Before they got blotto, or had to meander back home, some of these old guys would chat with me. I’d try out my crappy Spanish and they’d correct me, and I’d improve, endearing us each to the other. Some of them took me home and introduced me to their wives and I got to know their families on down the line, see them at fiestas in town or out in the forest. But of course, learning a language in a bar full of men can be problematic, as I found when I proudly started deploying some of my newly learned bar words around their sweet old wives, and noticed them blanching and looking shocked.
This is one of the things I really loved about El Rito, is how everybody knows everybody. Getting to know one old farmer/rancher at the bar opened the door to knowing generations of his family, sometimes dozens of people. In my neighborhood in San Francisco when I was a kid we knew a few families in the houses on our block, but there was little sense of community, no multi-generational crowd. Many houses on our block were occupied by complete strangers. In El Rito everyone knows where everyone else lives, who’s related to who, who’s in trouble and who’s been getting better, who’s sick and who just died. El Rito was a real community. An insular community, yes, where no gringo, not even Greg Martin, who was third generation El Rito gringo married to a Hispana, and who ran his general store with kindness and generosity, was fully accepted by the Spanish majority (95% in those days, a little less now). But even now, thirty five years since I lived here full time, a friend will come into town asking where I live, and a random local I barely know will direct them to my house.
I’ve often described this rural traditional culture that I stumbled into as a “culture of poverty,” but that’s a little misleading. It would be better to say it is a culture formed under conditions of scarcity, which is obviously what generations of subsistence farming would yield, a culture that was wary of fickle Nature and thrifty to a fault. Not only that, but El Rito and the rest of the villages ringing the heart of the Spanish colony in Santa Fe were the frontier of a porous defense against Indian attack until the late 1800’s, so in addition to vicissitudes of nature and a generally spare economy (further compromised by inconsistent and inadequate support from the powers in Santa Fe and Mexico City), the people of El Rito had to contend with sporadic warfare and thievery from four indignant tribes contesting their occupancy.
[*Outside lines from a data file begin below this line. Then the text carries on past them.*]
Computed values

The (100) surface of Cu$_3$Pt$_4$ [I4/mmm] (5.4 Å thin film) was studied in HSE06, where its computed energy gap equals 0.0 eV.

Compound	Space group	System	Method	Result	experimental value
rock-salt ZrC	#225	at 10 GPa	DFT-PBEsol	unit-cell parameter a 4.611 Å; mass per unit volume 6.994 g/cm3; mean distance to the closest neighbouring atom 2.306 Å; minimum distance from C to its nearest neighbors 2.306 Å; largest C–ligand distance in the first coordination shell 2.306 Å; relative change in volume ΔV/V_0 -3.842 %	ZrC (B1 (NaCl), Fm-3m) at ambient pressure: a = 4.703 Å (298 K); ZrC (Fm-3m) at ambient pressure: density = 6.7 g/cm³ (ceramic, bulk density)
CdZn2Te3	#20	-	bond-order (force field)	shear modulus (VRH average) 20.50 GPa; E_VRH 53.82 GPa; Poisson's ratio (Voigt–Reuss–Hill average) 0.313; longitudinal acoustic velocity (polycrystalline average) 3.577 km s⁻¹; polycrystalline transverse sound velocity 1.868 km s⁻¹; elastic-constant Debye temperature T_D 201.4 K	-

Compound; Symmetry; Theory; Remark; Formation energy referenced to the Fm-3m phases of HfN and NbN [meV atom⁻¹]
HfN₂Nb; P4/mmm; PBE; doubtful: it includes the strain energy of another functional's geometry; 7.192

Simulation summary

crystal; space group; case; theory; remark; result
rutile TiO2; P42/mnm; Ag on Ti's site, with the pure elements as reservoirs; DFT-HSE06; "a hybrid suits this metal reservoir poorly; not checked against measurements"; "ΔHf (EF = E_VBM + Eg/2) 10.82 eV; stable charge state q at midgap EF -2 e; defect formation energy of the +1 charge state for EF at the valence band edge 11.55 eV; defect formation energy of the 0 charge state for EF at the valence band edge 12.19 eV; defect formation energy of the -1 charge state for EF at the valence band edge 13.01 eV; defect formation energy of the -2 charge state for EF at the valence band edge 14.23 eV"
zincblende gallium(III) phosphide; No. 216; tin at the phosphorus position, Δμi = 0 for all elements, relative to the elemental phases; r2SCAN with HSE06 band edges; not checked against measurements; "ΔHf (EF = E_VBM + Eg/2) 2.32 eV; stable charge state q at midgap EF -1 e"
ordered In0.125Al0.875N; No. 8; silicon at the aluminum position, chemically ordered alloy, 4b position with a first shell of 4 N at a mean radius of 1.89 Å, each μ fixed at its elemental-phase value; rev-vdW-DF2 with HSE06 band edges; not checked against measurements; "ΔHf (EF = E_VBM + Eg/2) 0.26 eV; stable charge state q at midgap EF 1 e"
ordered Ga0.125Al0.875N; No. 8; ruthenium at the aluminum position, chemically ordered alloy, 4b position with a first shell of 4 N at a mean radius of 1.89 Å, each μ fixed at its elemental-phase value; DFT-HSE06; "a hybrid suits this metal reservoir poorly; not checked against measurements"; "ΔHf (EF = E_VBM + Eg/2) 6.26 eV; stable charge state q at midgap EF 1 e; defect formation energy of the +2 charge state for EF at the valence band edge 2.86 eV; defect formation energy of the +1 charge state for EF at the valence band edge 3.64 eV; defect formation energy of the 0 charge state for EF at the valence band edge 6.36 eV; defect formation energy of the -1 charge state for EF at the valence band edge 9.75 eV"
cubic yttria; No. 206; molybdenum at an interstitial site, Δμi = 0 for all elements, relative to the elemental phases; DFT-HSE06; "a lower state may be missing; a hybrid suits this metal reservoir poorly; not checked against measurements"; "ΔHf (EF = E_VBM + Eg/2) 3.19 eV; stable charge state q at midgap EF 3 e; defect formation energy of the +5 charge state for EF at the valence band edge -7.77 eV; defect formation energy of the +4 charge state for EF at the valence band edge -6.71 eV; defect formation energy of the +3 charge state for EF at the valence band edge -5.29 eV; defect formation energy of the +2 charge state for EF at the valence band edge -2.34 eV"
α-aluminum oxide; -; sulfur at the oxygen position, Δμi = 0 for all elements, relative to the elemental phases; rev-vdW-DF2 with HSE06 band edges; not checked against measurements; "ΔHf (EF = E_VBM + Eg/2) 7.02 eV; stable charge state q at midgap EF 0.00 e"
alpha-stannous oxide; No. 129; cobalt at the tin position, Δμi = 0 for all elements, relative to the elemental phases; r2SCAN+rVV10 with HSE06 band edges; "an unsure finite-size correction; not checked against measurements"; "ΔHf (EF = E_VBM + Eg/2) 1.30 eV; stable charge state q at midgap EF 0.00 e"
alpha-quartz silicon dioxide; No. 154; aluminum at the silicon position, Δμi = 0 for all elements, relative to the elemental phases; DFT-HSE06; "a lower state may be missing; not checked against measurements"; "ΔHf (EF = E_VBM + Eg/2) 0.75 eV; stable charge state q at midgap EF -1 e; defect formation energy of the +1 charge state for EF at the valence band edge 3.12 eV; defect formation energy of the 0 charge state for EF at the valence band edge 3.32 eV; defect formation energy of the -1 charge state for EF at the valence band edge 4.65 eV"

If cash were the only measure of wealth, the people of El Rito had been destitute for centuries before dependable sources of outside income became available, beginning with World War II. A government survey of the region during the Depression, taking measure of communal wealth of the rural towns of northern New Mexico, El Rito was seen as prosperous due mostly to its generous grazing lands (potreros) in the upper canyons along El Rito Creek, and the fertile and comparatively well-irrigated farmlands around which the town was settled. It turned out that until the 1930’s subsistence farming in El Rito had been a pretty good way to get along for a century or two.
But then, the economic depression and a catastrophic years-long drought had brought the entire region to the brink of despondency. The purpose of the 1934 survey was to find out why nearly 80% of the people in the area were receiving “relief,” principally food support. Even with relief, child malnutrition was epidemic. All this to say that Riteño culture had been under considerable stress for a long time.
When the pall of the Depression began (very slowly) lifting in these remote subsistence villages like El Rito, barely thirty years before I got there in 1973, it had done so by introducing an entirely new way of subsistence through wage labor. Working for the Man. Working for the white man. Young men in these subsistence farming communities had left town to earn cash for decades, but it had almost always been to support their family’s farm-based lifestyle. But now young people were beginning to gravitate toward full-time employment and careers in the modern economy, a few adventurous souls at a time. Still, the majority of young men when I arrived in El Rito were earning their cash fighting forest fires in far-away states, getting paid far more than their sheep-herding or potato-harvesting fathers had been when they went out for work, but still trying to eke out a living with catch-as-catch-can employment. They were caught between the traditions of their ancestors and the appeal of the new economic realities brought in by anglo culture, of which I - just another jipe jediondo (stinkin’ hippie, in the local parlance and my favorite alliterative phrase ever) - was a product and a symbol, I suppose.
Not only were the elders’ historic traditions being overturned, but the very language of their ancestors was being lost in the gringo school system, with some parents choosing not to teach their children Spanish for fear of not fitting into the ascendant gringo culture and economy. How could this not be taken as a rebuke to the grandparents’ entire existence? For these old men whose own grandchildren spoke a different language, I imagine that my efforts to communicate in Spanish might have tickled them a bit, a small but meaningful gesture of respect they might have been craving from their own families.
What this city-raised, scraggly-bearded, obscenely wealthy (in comparison) outsider gringo didn’t know as he blithely ingratiated himself to the local elders at the bar was that he had arrived at the very moment of this centuries-old New Mexican traditional culture’s collapse into irrelevance, at least from the perspective of these proud, heartbroken old men. Now at the tail end of their incredibly hard working lives, at the time when they would have been seen in earlier generations as the respected founts of cultural wisdom, they were coming to realize that they were as valuable to their community as the broken down horse-drawn wagons moldering in their back fields. What else did they have to live for, but the pleasure of drinks among their fellow has-beens, the pleasure of forgetting, and maybe a glimpse into the future with this punk white kid fumbling over their language, but having mastered the local toast. Arriba, abajo, a centro, y adentro!
Fleeting history so lovingly described. Ted, I can see you as a one year old waving “hey, man!”
Wonderful post
I suppose the end of this Spanish sub-culture, that existed for so many centuries in New Mexico, is just one of thousands to disappear as the world modernizes. It doesn’t make it any less sad or less poignant. It is wonderful to hear and understand what you love so much about El Rito in this beautifully told narrative.